Playing neither as a right-back nor a traditional centre-back, but as a right-sided centre-back in a three-man defensive line, he excelled against a very good attacking Spurs unit. His performance was made all the better by the fact he had an out-of-position James McCarthy at right-wing back just ahead of him, and Holgate would have had to help guide the Irishman through the game positionally at times.

In the first 15 minutes, he showcased impressive controlled aggression and an ability to get tight—but not too tight!—to his marker. The three-man defence allowed a three vs. one at the back, and that meant Holgate could leave the line to pursue his marker when he dropped deep.
Ronald Koeman asked McCarthy to track Danny Rose and Leighton Baines to track Kyle Walker—essentially limiting them to one-on-one battles—leaving Holgate a changing marker based on who entered his zone.
Covering zonally with no set man is the harder of those two jobs, and Holgate did well. Questions will be asked of his conduct for the equalising goal—a header from Erik Lamela, who at the time was indeed his man—but credit should be heaped on the Argentinian for a great finish, and Harry Kane for a near-post run that forced Phil Jagielka to reassign marking at the last second.


Holgate has also come to rely on his speed when it comes to tracking runs in behind, and his play is indicative of a defender who is willing to mirror a striker’s run on the turn and back himself to beat his opponent to the ball.
While you probably won’t catch him trying to match Jamie Vardy, roaming attackers who entered his zone were given a step and then closed off, just like in this example involving Christian Eriksen.
The only way in which Holgate’s style and effectiveness seen at youth level was not translated to his Premier League debut was his passing, which looked a bit shaky. He’s been known to launch wonderful cross-field switches to change the point of attack for his side, but against Spurs, he saw many of his passes intercepted and even caused a bit of worry when passing short.
Weaknesses
While the iffy passing on Saturday can be dismissed as nerves, Holgate does have obvious areas to work on. At 19 years of age, he understandably comes across as a little frail, and his body needs bulking up if he’s to stand the rigours of weekly Premier League play.
As aggressive and proactive as he is, he’ll be brushed aside by the likes of Diego Costa and Zlatan Ibrahimovic; if he gets too tight to them and is then rolled (with ease), he’s suddenly the wrong side and chasing a striker up the pitch into a pocket of space he has left.
He also needs to work on his aerial skills, most notably the timing of his jumps.
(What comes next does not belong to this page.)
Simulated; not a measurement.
{"film": "amorphous In–Ga–Zn oxide (In:Ga:Zn = 3:1:1)", "defect": "an added N₂ molecule", "series": "N₂ molecules in amorphous In–Ga–Zn oxide (In:Ga:Zn = 3:1:1), from site to site", "method": "Plane-wave PAW DFT in our DFT code, at the one k-point (¼, ¼, ¼) and at the film's own fixed lattice. r²SCAN found the structures, with the middle of a smooth cutoff at 330 eV in the searches and then at 540 eV. HSE06, DD-PBE0 and HISS are single points at those structures, at 510 eV. DD-PBE0 has 1/ε∞ = 0.26 of exact exchange, by the film's calculated ε∞, and HISS is a double range-separated hybrid. An even number of electrons was relaxed without spin, and then tested for a lower magnetic state in r²SCAN, but not in the hybrids. \"HSE06, relaxed\" is no single point, but has each structure converged again in HSE06. At each charge DFT relaxed starting structures about the site. Where a first round of those gave a form of the wanted sort, with an even number of electrons, a learned potential proposed more. The lowest form of that sort was taken, which needn't be the lowest in the cell. Where hops were searched, it then settled, step by step, into any lower minimum that it reaches, with its charge kept, over less than 0.2 eV or before any hop. The film wasn't annealed about it. Only whole, neutral N₂ was searched. The first starts lay within about 3.5 Å of the chosen O, and were followed wherever they relaxed to. No dispersion correction was added, which would lower a molecule's energy in the film. Its turning and rattling are treated as harmonic vibrations, which is crude in a wide void. A formation energy counts from the free molecule at rest. The edges are from a 2×2×2 mesh through Γ. Electrons that spread over more than a quarter of the atoms are the band's, and give no value. Atoms' charges and spins, lengths and harmonic wavenumbers are r²SCAN's, the last with all but the defect's own atoms held. A free energy adds the ideal gases, those atoms' modes and an O₂'s spin states, less the chosen O's three modes for each O of the film that those atoms include or replace, and no other change in the film's vibrations or edges. To see whether the glass itself had relaxed, each of r²SCAN's forms was undone and relaxed, which can miss a gain. A form one hop away wasn't, and may include one. It's the end of a hop that was recorded, and others may end lower. In, Ga and Zn count as bonded to O, F or N within 2.65, 2.35 and 2.5 Å, and to Cl within 0.35 more. Two anions are bonded within 2.1 Å, or 2.3 with Cl. A metal's count of O leaves out an added O₂. Its bond to O is broken or made if it passes that length by 0.15 Å on both sides. Coordinates are in Å from the middle of the defect's anions, or from the O that has most of a lone hole, as are a form's distances to the chosen site and to other forms. The film's change leaves out any atom that is added or taken out, with its bonds.", "film's_making": "The film is modelled by 8 cubic, periodic and stoichiometric cells of 168 atoms, with no surface and no hydrogen of their own. A learned potential cooled each from a melt, at 10 K/ps from 1,900 to 700 K, at no pressure. r²SCAN relaxed the cells to zero pressure, though a cube keeps a shear stress of about 1 GPa, and aged them: it put a vacancy (neutral, and +2) or a proton at each O, or a hydride beside each metal atom, relaxed, undid that and relaxed again, and kept any form that was over 0.04 eV lower with no O–O or metal–metal bond. A wider search can still find lower ones. A sputtered or ALD film isn't made so, and its structure may differ.", "known_errors": "At 30 sites of ten such defects in three compositions, r²SCAN's search was repeated with up to twice the starts and other random shakes. Of their 55 forms, 51 kept their energy within 0.05 eV. The other four differed by 0.3 to 0.5 eV (20 to 35% of r²SCAN's mean gap), two each way, so a search can miss a lower form. In cells four times as large, relaxed again in r²SCAN at the lower cutoff and with no new search, 55 formation energies moved by 0.13 eV, and 39 levels by 0.12 (root mean squares; both about 9% of that gap). Those of charged added O, of two holes and of two trapped electrons moved by up to 0.5. At the same structures, 16 r²SCAN levels differed in VASP by 0.04 eV, and 47 formation energies by 0.08 (root mean squares; 3 and 6% of that gap).", "lab_check": "No energy or level of this defect in an amorphous film was compared with a measurement, so those and their trends with composition are unchecked.", "cell": {"atoms": "In42 Ga14 Zn14 O98", "side_Å": 13.07, "film's_density_g/cm³": 6.27}, "site": "cell 5, site 159, an O that was chosen beside its cell's widest void", "cell's_gap_eV": {"r²SCAN": 1.24, "HSE06": 2.33, "DD-PBE0": 3.11, "HISS": 3.23, "HSE06, relaxed": 2.39}, "charges": [{"charge": "0", "starting_structures": "27", "it_is": "an N₂ molecule", "bonds": ["N–N at 1.098 Å"], "its_anions": [{"atom": "N", "its_metals_(and_how_many_O_each_has)": "none", "Bader_charge_e": -0.07}, {"atom": "N", "its_metals_(and_how_many_O_each_has)": "In at 2.59 Å (5 O)", "Bader_charge_e": -0.06}], "from_the_chosen_site_Å": 2.67, "film's_change": {"furthest_move": "O by 0.37 Å"}, "atoms_within_3.5_Å_xyz": "N 0.16 0.52 -0.07; N -0.16 -0.52 0.07; O 1.88 -1.36 1.11; O 0.22 0.96 2.54; O 2.10 0.27 -1.80; O -1.23 -0.78 -2.39; O -2.76 -0.48 -0.03; In -2.36 0.99 -1.43; O -1.68 2.42 0.12; In 2.20 0.66 1.87; In -1.94 -2.18 -0.84; In 2.59 -1.40 -0.79; In 0.52 0.42 -3.09; In -1.67 1.71 2.27; O -0.81 1.96 -2.55; O 2.20 2.59 0.72", "its_own_atoms'_wavenumbers_cm⁻¹": [2337, 319, 280, 222, 168, 143], "formation_energy_eV": {"r²SCAN": 1.34, "HSE06": 1.71, "DD-PBE0": 1.68, "HISS": 1.56, "HSE06, relaxed": 1.7}, "to_add_for_a_free_energy_eV": {"against": "1 bar of N₂", "100 °C": 0.62, "250 °C": 0.85, "400 °C": 1.07}}], "note_on_the_runs": "A run of rough relaxations has up to four, with the time of all and the steps of the longest.", "run_times": ["rough r²SCAN relaxations of a search, in our DFT code, 8 runs (168 to 170 atoms): 267 to 1,377 s each on 4 vCPUs (AMD EPYC, Intel Xeon).", "relaxations with a learned potential, and not DFT (170 atoms): 8 s on one shared H100.", "r²SCAN relaxation and single point, in our DFT code, 2 runs (168 to 170 atoms): 273 to 1,097 s each on 8 vCPUs (AMD EPYC, Intel Xeon).", "single points in HSE06, DD-PBE0, HISS, with the search for lower states, in our DFT code (170 atoms): 43 s on one H100.", "HSE06 relaxation and single point, in our DFT code (170 atoms): 24 s on one H100.", "r²SCAN force constants by finite differences, in our DFT code, 2 runs (168 to 170 atoms): 748 to 979 s each on 8 vCPUs (Intel Xeon).", "the molecule N₂ in each method, with its modes, in our DFT code (2 atoms): 130 s on 8 vCPUs (AMD EPYC).", "rough r²SCAN relaxations of a search, in our DFT code (168 atoms): 42 s on 8 vCPUs (AMD EPYC).", "single points in HSE06, DD-PBE0, HISS, with the search for lower states, in our DFT code (168 atoms): 41 s on one H200.", "HSE06 relaxation and single point, in our DFT code (168 atoms): 20 s on one H200.", "single points in r²SCAN, HSE06, DD-PBE0, HISS, with the search for lower states, in our DFT code (168 atoms): 120 s on one H200.", "single points in HSE06, with the search for lower states, in our DFT code (168 atoms): 38 s on one H200."]}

If his future really is at centre-back—and it probably is, given the frame he will fill out—there’s plenty to be taught when it comes to leaving the ground and challenging for balls. He often gets sucked in—again, a product of his aggressiveness—and is hardly dominant when rising with his marker.

The two weaknesses are linked, and they’re to be expected given his size, age and style. Yes, the likes of Kurt Zouma and Jonathan Tah showed no such frailties when they were the same age, but they are entirely different types of centre-backs and had their own problems coming through (Zouma, for example, only really learned to mark properly from 2015 onward).
Facing up so strongly against the likes of Kane, Eriksen and Dele Alli on your Toffees and Premier League debut is a sure-fire way to turn heads, and Holgate did just that.
He might well drop out of the side in the short-term due to the arrival of Ashley Williams, but after breaking through in such fashion and given the concerns over the rest of Everton’s central-defensive personnel, don’t be surprised if Holgate forces his way back into the XI before the end of the season.